*ASSIGNMENT*. According to the release notes, which major versions of Spark and Flink does Apache Hudi 1.1.0 support?

*EXTRACT PROVIDED*.

+ + + + +

Release 1.1.0

Apache Hudi 1.1.0 is a major release that brings significant performance improvements, new features, and important changes to the platform. This release focuses on enhanced table format support, improved indexing capabilities, expanded engine support, and modernized record merging APIs.

Highlights

Pluggable Table Format Framework - Native integration of multiple table formats with unified metadata management
Spark 4.0 and Flink 2.0 Support - Full support for latest major compute engine versions
Enhanced Indexing - Non-global Record Index, partition-level bucket index, native HFile writer, and Column Stats V2
Table Services Optimization - Parquet file stitching and incremental scheduling for compaction/clustering
Storage-based Lock Provider - Multi-writer concurrency control without external dependencies
Record Merging Evolution - Deprecation of payload classes in favor of merge modes and merger APIs

New Features

Table Format

Pluggable Table Format Support

Hudi 1.1.0 introduces a new Pluggable Table Format framework that enables native integration of multiple table formats within the system. This foundation includes a base interface for pluggable table formats, designed to simplify extension and allow seamless interoperability across different storage backends. The Metadata Table (MDT) integration has been enhanced to support pluggability, ensuring modularity and unified metadata management across all supported table formats.

+ + + + +

*DATA SHOWN*.
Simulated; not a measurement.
{"formula": "Li3CaCuN2", "space_group": "Imma", "property": "Bader charges", "method": {"name": "r²SCAN, with Bader's analysis of the density", "program": "our DFT code", "known_error": "In our tests on over 100 crystals, our DFT code's and VASP's mean charges of an element differed by 0.01 e in the median, and by about 0.3 e at most, in perchlorates, where our DFT code's match a calculation with all the electrons."}, "notes": ["Sites are numbered by element in the order of the structure's list, and are given only where an element's atoms differ by 0.05 e or more.", "A Bader charge is not an oxidation state: in a salt it's usually smaller, and in an alloy it also counts how the atoms share the space.", "Our own script averages the atoms' charges, and gives any maximum of the density on a bond between two like atoms of a non-metal or metalloid to those atoms."], "caution": "The crystal's structure or ground state is in some doubt; see the notes after the results.", "structure": {"cell": {"a": 3.623, "b": 3.79, "c": 25.942}, "sites": [["Li", "4e", 0, 0.25, 0.0222], ["Li", "4e", 0, 0.25, 0.228], ["Li", "4e", 0, 0.25, 0.692], ["Ca", "4e", 0, 0.25, 0.1259], ["Cu", "4e", 0, 0.25, 0.5575], ["N", "4e", 0, 0.25, 0.3095], ["N", "4e", 0, 0.25, 0.9392]], "relaxed_in": "r²SCAN", "starting_structure": "a calculated one, made by putting other elements into a structure from the Materials Project or the Crystallography Open Database and relaxing it with the learned potential PET-OMat"}, "values": {"mean_charges_e": {"Li": 0.85, "Ca": 1.41, "Cu": 0.18, "N": -2.07}, "charges_of_unlike_sites_e": {"N1": -2.36, "N2": -1.78}, "mean_basin_volumes_Å3": {"Li": 3.4, "Ca": 13.9, "Cu": 19.2, "N": 22.8}}, "ground_state": {"method": "r²SCAN", "program": "our DFT code", "energy_above_hull_meV_per_atom": 28, "magnetic_order": "none"}, "notes_on_the_results": {"notes": ["The remaining notes are on the crystal's structure and ground state.", "In r²SCAN, a gap as narrow as this crystal's is often half the real one, or less."]}, "run_times": {"this_property": ["Our DFT code, r²SCAN single point with Bader charges (14 atoms, 200 k-points): 27 s on 4 vCPUs (Intel Xeon)."]}}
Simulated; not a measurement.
{"formula": "Rb2BrClF8", "space_group": "Immm", "property": "orbital make-up of the electronic states", "method": {"name": "r²SCAN, with Löwdin's projections of the states", "program": "our DFT code", "known_error": "In our tests on 61 crystals, our DFT code and VASP agreed within 0.05 eV on a centre and 1 point on a share nine times in ten, but another choice of orbitals often changes a share by 10 to 60% of itself, and typically moves a centre by 0.1 eV, or by 0.3 for an early metal's d and 0.7 for a metal's p."}, "notes": ["Our DFT code projects the states on free atoms' orbitals, made orthogonal by Löwdin's method, and our own script averages over energy, so counts and shares are approximate.", "A shell's centre is the mean energy of the middle 80% of its filled states, over all its element's atoms, and its marks are the means around their 10% and 90% points. Its count includes its share of the bonds, so a formally empty shell has one too.", "What a shell has below the lowest energy that is counted, as in the 2s bands of N, O and F, is left out, so its count can be short.", "Energies are from the valence-band top, and states are counted down to −12 eV, or −17 for Rb 4p. A shell may have gaps between its marks, so its centre is a mean and needn't be a level. Weight in a distant band can pull a mark far out, and the centre too.", "The shares of the highest filled and the lowest empty state are means over any states that are degenerate with them. Those within 0.3 eV can differ, since a flatter band nearby can outweigh that state.", "The rest of the states lies in shells that aren't named, such as most elements' outer s, or in no orbital, as between the atoms. Most metals' empty p shells aren't projected on, so their neighbours' counts and shares take in part of that weight.", "These states are calculated without spin–orbit coupling, which would split Br 4p and Rb 4p.", "The remaining notes are on the crystal's structure and ground state.", "The gap of a halide in r²SCAN is typically 25 to 35% too narrow, by our tests."], "values": {"filled_shells": {"Rb 4p": {"electrons_per_atom": 6.0, "centre_eV": -8.21, "lower_mark_eV": -8.3, "upper_mark_eV": -7.8}, "Br 4p": {"electrons_per_atom": 3.3, "centre_eV": -3.93, "lower_mark_eV": -6.5, "upper_mark_eV": -0.1}, "Cl 3p": {"electrons_per_atom": 3.5, "centre_eV": -4.92, "lower_mark_eV": -7.3, "upper_mark_eV": -0.6}, "F 2p": {"electrons_per_atom": 5.5, "centre_eV": -3.0, "lower_mark_eV": -5.9, "upper_mark_eV": -1.5}}, "shares_within_0.3_eV_of_the_valence_band_top_percent": {"Br 4p": 51, "F 2p": 44, "Cl 3p": 4, "the rest": 1}, "shares_within_0.3_eV_of_the_conduction_band_bottom_percent": {"Cl 3p": 51, "F 2p": 40, "Br 4p": 2, "the rest": 7}, "shares_of_the_highest_filled_state_percent": {"F 2p": 44, "Br 4p": 43, "Cl 3p": 12, "the rest": 1}, "shares_of_the_lowest_empty_state_percent": {"Cl 3p": 38, "F 2p": 36, "Br 4p": 11, "the rest": 15}}, "structure": {"cell": {"a": 5.308, "b": 6.594, "c": 11.707}, "sites": [["Rb", "4i", 0, 0, 0.2857], ["Br", "2b", 0, 0.5, 0.5], ["Cl", "2d", 0.5, 0, 0.5], ["F", "4h", 0, 0.2117, 0.5], ["F", "4j", 0.5, 0, 0.1643], ["F", "8l", 0, 0.3073, 0.1111]], "relaxed_in": "r²SCAN", "starting_structure": "a calculated one, made by putting other elements into a structure from the Materials Project or the Crystallography Open Database and relaxing it with the learned potential PET-OMat"}, "ground_state": {"method": "r²SCAN", "program": "our DFT code", "energy_above_hull_meV_per_atom": 22, "magnetic_order": "none"}, "notes_on_the_results": {"notes": ["The highest energy at which Rb 4p holds most of the states is −8.02 eV, and the next band begins 0.80 eV above that."]}, "run_times": {"this_property": ["Our DFT code, r²SCAN single point with density of states (12 atoms, 5×5×5 k-mesh, 12×12×12 k-mesh for the density of states): 24 s on 16 vCPUs (Intel Xeon)."]}}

+ + + + +

*TASK SOLUTION*. Spark 4.0 and Flink 2.0